**Problem requirements:** In the blog post on games as art, which play did the substitute drama teacher see in production?

**Excerpted text:**
Tales of the Rampant Coyote

Adventures in Indie Gaming!

Games as Art, Round 33…

Posted by Rampant Coyote on December 3, 2012

A substitute drama teacher once told me about an experience he had seeing a production of The Importance of Being Earnest. As the play progressed, his laughter apparently annoyed a couple of older women behind him – who had not even chuckled once. Finally one of the women leaned forward and hissed at him. “Young man, would you mind not laughing? We are trying to appreciate the play.”

He answered, “Ma’am, if you aren’t laughing, you are not appreciating the play.”

I sometimes worry that people – like the old ladies in the story – react to art in a particular way because they are supposed to, as told by the gatekeepers of the medium, unable to penetrate the layers of criticism and commentary to really get to the core of the experience – the communication of the artist to his audience. We’ve built up this huge *thing* surrounding art, filled with mystique and expert opinion (and, frankly, snobbishness) and history that we fail to realize the simplicity at the heart. We fail to appreciate it for what it is, rather than what it is supposed to be.

**Excerpted data:**

Si 4.455 8.485 8.931
Si 7.846 2.523 9.578
Si 8.745 7.632 9.578
Hf 1.483 4.944 9.714
Hf 2.383 10.054 9.714
Sc 5.18 1.659 10.458
Sc 6.08 6.769 10.458
Si 6.38 4.082 10.592
Si 7.28 9.192 10.592
Si 2.643 0.773 11.36
Si 3.083 3.33 11.359
Si 3.542 5.883 11.36
Si 3.983 8.439 11.359
Si 6.941 0.017 12.133
Si 7.847 5.118 12.137
Hf 0.542 2.441 12.269
Hf 1.442 7.56 12.264
Sc 5.182 4.25 13.112
Sc 6.074 9.348 13.105
Si 5.522 1.566 13.197
Si 6.427 6.675 13.18
Si 2.193 0.956 13.806
Si 2.641 3.331 13.807
Si 3.07 6.018 13.816
Si 3.541 8.382 13.799
Hf 9.083 10.103 14.739
Hf 8.175 4.993 14.752
Si 7.896 7.663 14.834
Si 6.954 2.549 14.879
Sc 4.283 1.814 15.514
Sc 5.192 6.861 15.495
Si 4.225 9.746 15.648
Si 3.455 4.582 15.713
Si 6.669 9.335 16.03
Si 5.767 4.193 16.098
H 6.222 8.322 17.107

A (111) slab with H added as an adsorbate (1 H, 8 Hf, 8 Sc and 32 Si atoms), relaxed in r2SCAN with the first 26 atoms held:
49
Lattice="7.5713 0 0 1.7988 10.2193 0 0 0 25.2192" pbc="T T F"
Si 5.762 4.172 6.662
Si 6.661 9.281 6.662
Si 3.431 4.548 7.033
Si 4.33 9.658 7.033
Sc 4.29 1.756 7.232
Sc 5.189 6.866 7.232
Si 6.933 2.543 7.88
Si 7.832 7.653 7.88
Hf 8.171 4.988 7.979
Hf 9.07 10.097 7.979
Si 2.193 0.911 8.907
Si 2.659 3.294 8.918
Si 3.093 6.021 8.907
Si 3.558 8.404 8.918
Si 5.481 1.575 9.573
Si 6.38 6.684 9.573
Sc 5.18 4.262 9.707
Sc 6.08 9.371 9.707
Hf 0.584 2.437 10.451
Hf 1.483 7.546 10.451
Si 6.946 0.016 10.587
Si 7.846 5.125 10.587
Si 2.643 0.773 11.359
Si 3.083 3.33 11.36
Si 3.542 5.883 11.359
Si 3.983 8.439 11.36
Si 6.36 4.089 12.142
Si 7.262 9.198 12.156
Sc 5.199 1.645 12.324
Sc 6.099 6.753 12.329
Hf 2.37 10.088 13.038
Hf 1.458 4.961 13.055
Si 8.704 7.635 13.141
Si 7.768 2.532 13.174
Si 3.072 0.643 13.812
Si 3.543 3.367 13.791
Si 3.94 5.758 13.798
Si 4.433 8.486 13.823
Sc 6.074 4.181 14.802
Sc 7.012 9.291 14.824
Si 6.566 1.474 15.033
Si 7.473 6.562 14.972
Hf 1.555 2.284 15.399
Hf 2.412 7.436 15.391
Si 4.29 1.866 15.504
Si 5.181 6.913 15.487
Si 1.209 4.919 15.89
Si 2.146 10.064 15.9
H 2.29 5.857 16.685

A (111) slab with H added as an adsorbate (1 H, 8 Hf, 8 Sc and 32 Si atoms), relaxed in r2SCAN with the first 26 atoms held:
49
Lattice="7.5713 0 0 1.7988 10.2193 0 0 0 25.2192" pbc="T T F"
Si 5.762 4.172 6.662
Si 6.661 9.281 6.662
Si 3.431 4.548 7.033
Si 4.33 9.658 7.033
Sc 4.29 1.756 7.232
Sc 5.189 6.866 7.232
Si 6.933 2.543 7.88
Si 7.832 7.653 7.88
Hf 8.171 4.988 7.979
Hf 9.07 10.097 7.979
Si 2.193 0.911 8.907
Si 2.659 3.294 8.918
Si 3.093 6.021 8.907
Si 3.558 8.404 8.918
Si 5.481 1.575 9.573
Si 6.38 6.684 9.573
Sc 5.18 4.262 9.707
Sc 6.08 9.371 9.707
Hf 0.584 2.437 10.451
Hf 1.483 7.546 10.451
Si 6.946 0.016 10.587
Si 7.846 5.125 10.587
Si 2.643 0.773 11.359
Si 3.083 3.33 11.36
Si 3.542 5.883 11.359
Si 3.983 8.439 11.36
Si 6.37 4.082 12.157
Si 7.286 9.209 12.187
Sc 5.174 1.652 12.278
Sc 6.093 6.754 12.338
Hf 1.438 4.923 13.03
Hf 2.363 10.051 13.023
Si 7.665 2.475 13.18
Si 8.687 7.6 13.16
Si 3.055 0.665 13.815
Si 3.499 3.318 13.831
Si 3.932 5.697 13.815
Si 4.431 8.5 13.802
Sc 6.112 4.092 14.866
Sc 7.028 9.326 14.86
Si 7.468 6.559 15.012
Hf 1.389 2.261 15.411
Si 5.188 6.94 15.439
Hf 2.435 7.413 15.418
Si 4.103 1.849 15.609
Si 2.015 10.042 15.821
Si 1.27 4.939 15.877
Si 6.343 1.572 16.397
H 6.044 1.595 17.866

A (111) slab (8 Hf, 8 Sc and 32 Si atoms), relaxed in r2SCAN with the first 26 atoms held:
48
Lattice="7.5713 0 0 1.7988 10.2193 0 0 0 25.2192" pbc="T T F"
Si 5.762 4.172 6.662
Si 6.661 9.281 6.662
Si 3.431 4.548 7.033
Si 4.33 9.658 7.033
Sc 4.29 1.756 7.232
Sc 5.189 6.866 7.232
Si 6.933 2.543 7.88
Si 7.832 7.653 7.88
Hf 8.171 4.988 7.979
Hf 9.07 10.097 7.979
Si 2.193 0.911 8.907
Si 2.659 3.294 8.918
Si 3.093 6.021 8.907
Si 3.558 8.404 8.918
Si 5.481 1.575 9.573
Si 6.38 6.684 9.573
Sc 5.18 4.262 9.707
Sc 6.08 9.371 9.707
Hf 0.584 2.437 10.451
Hf 1.483 7.546 10.451
Si 6.946 0.016 10.587
Si 7.846 5.125 10.587
Si 2.643 0.773 11.359
Si 3.083 3.33 11.36
Si 3.542 5.883 11.359
Si 3.983 8.439 11.36
Si 6.365 4.092 12.155
Si 7.265 9.201 12.156
Sc 5.199 1.649 12.334
Sc 6.099 6.759 12.333
Hf 1.457 4.961 13.036
Hf 2.357 10.07 13.036
Si 7.785 2.519 13.163
Si 8.685 7.628 13.163
Si 3.042 0.653 13.805
Si 3.532 3.38 13.796
Si 3.943 5.764 13.804
Si 4.431 8.489 13.795
Sc 6.101 4.189 14.824
Sc 6.999 9.298 14.826
Si 6.57 1.481 15.03
Si 7.472 6.592 15.031
Hf 1.545 2.314 15.413
Hf 2.446 7.425 15.414
Si 4.293 1.859 15.48
Si 5.194 6.969 15.479
Si 1.233 4.956 15.899
Si 2.131 10.067 15.898

Relaxed structures from a DFT study of Co at the Σ3 (112)[1-10] symmetric tilt grain boundary in fcc Cu

They can include metastable forms and reference structures, such as a clean host or a free molecule. Learned potentials proposed many of the starting structures, and made any amorphous part.

A periodic cell (CoCu231, net moment 1.9 μB), relaxed in r2SCAN with the first 20 atoms held:
232
Lattice="5.0567 6.1932 0 -5.0567 6.1932 0 0 0 42.5377" pbc="T T T"
Cu 0 0.061 0.922
Cu -1.264 4.151 0.874
Cu 1.264 4.15 0.874
Cu -2.528 6.254 0.922
Cu 0 6.254 0.922
Cu 2.528 6.254 0.922
Cu -1.264 10.344 0.874
Cu 1.264 10.344 0.874
Cu -2.529 3.63 40.982
Cu 0 3.63 40.982
Cu 2.529 3.63 40.982
Cu 0 9.823 40.982
Cu -3.793 5.758 41.424
Cu -1.264 5.758 41.424
Cu 1.264 5.758 41.424
Cu 3.793 5.758 41.424
Cu -1.264 1.926 42.401
Cu 1.264 1.926 42.401
Cu -1.264 8.119 42.401
Cu 1.264 8.119 42.401
Cu 0.001 2.329 2.026
Cu -2.527 8.522 2.026
Cu 0.001 8.522 2.026
Cu 2.53 8.522 2.026
Cu -3.791 6.579 2.959
Cu -1.262 6.579 2.959
Cu 1.266 6.579 2.959
Cu 3.794 6.579 2.959
Cu -2.525 4.494 3.241
Cu 0.003 4.494 3.241
Cu 2.532 4.494 3.241
Cu 0.003 10.687 3.241
Cu -1.262 2.532 4.213
Cu 1.267 2.532 4.213
Cu -1.261 8.725 4.213
Cu 1.267 8.725 4.213
Cu 0.002 0.481 5.033
Cu -2.527 6.675 5.033
Cu 0.002 6.675 5.033
Cu 2.53 6.675 5.033
Cu -1.263 4.61 5.561
Cu 1.265 4.61 5.561
Cu -1.263 10.803 5.561
Cu 1.265 10.804 5.561
Cu 0.001 2.575 6.401
Cu -2.527 8.769 6.401
Cu 0.001 8.769 6.401
Cu 2.529 8.769 6.401
Cu -3.793 6.698 7.162
Cu -1.264 6.698 7.162
Cu 1.264 6.698 7.162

**Your response:** The Importance of Being Earnest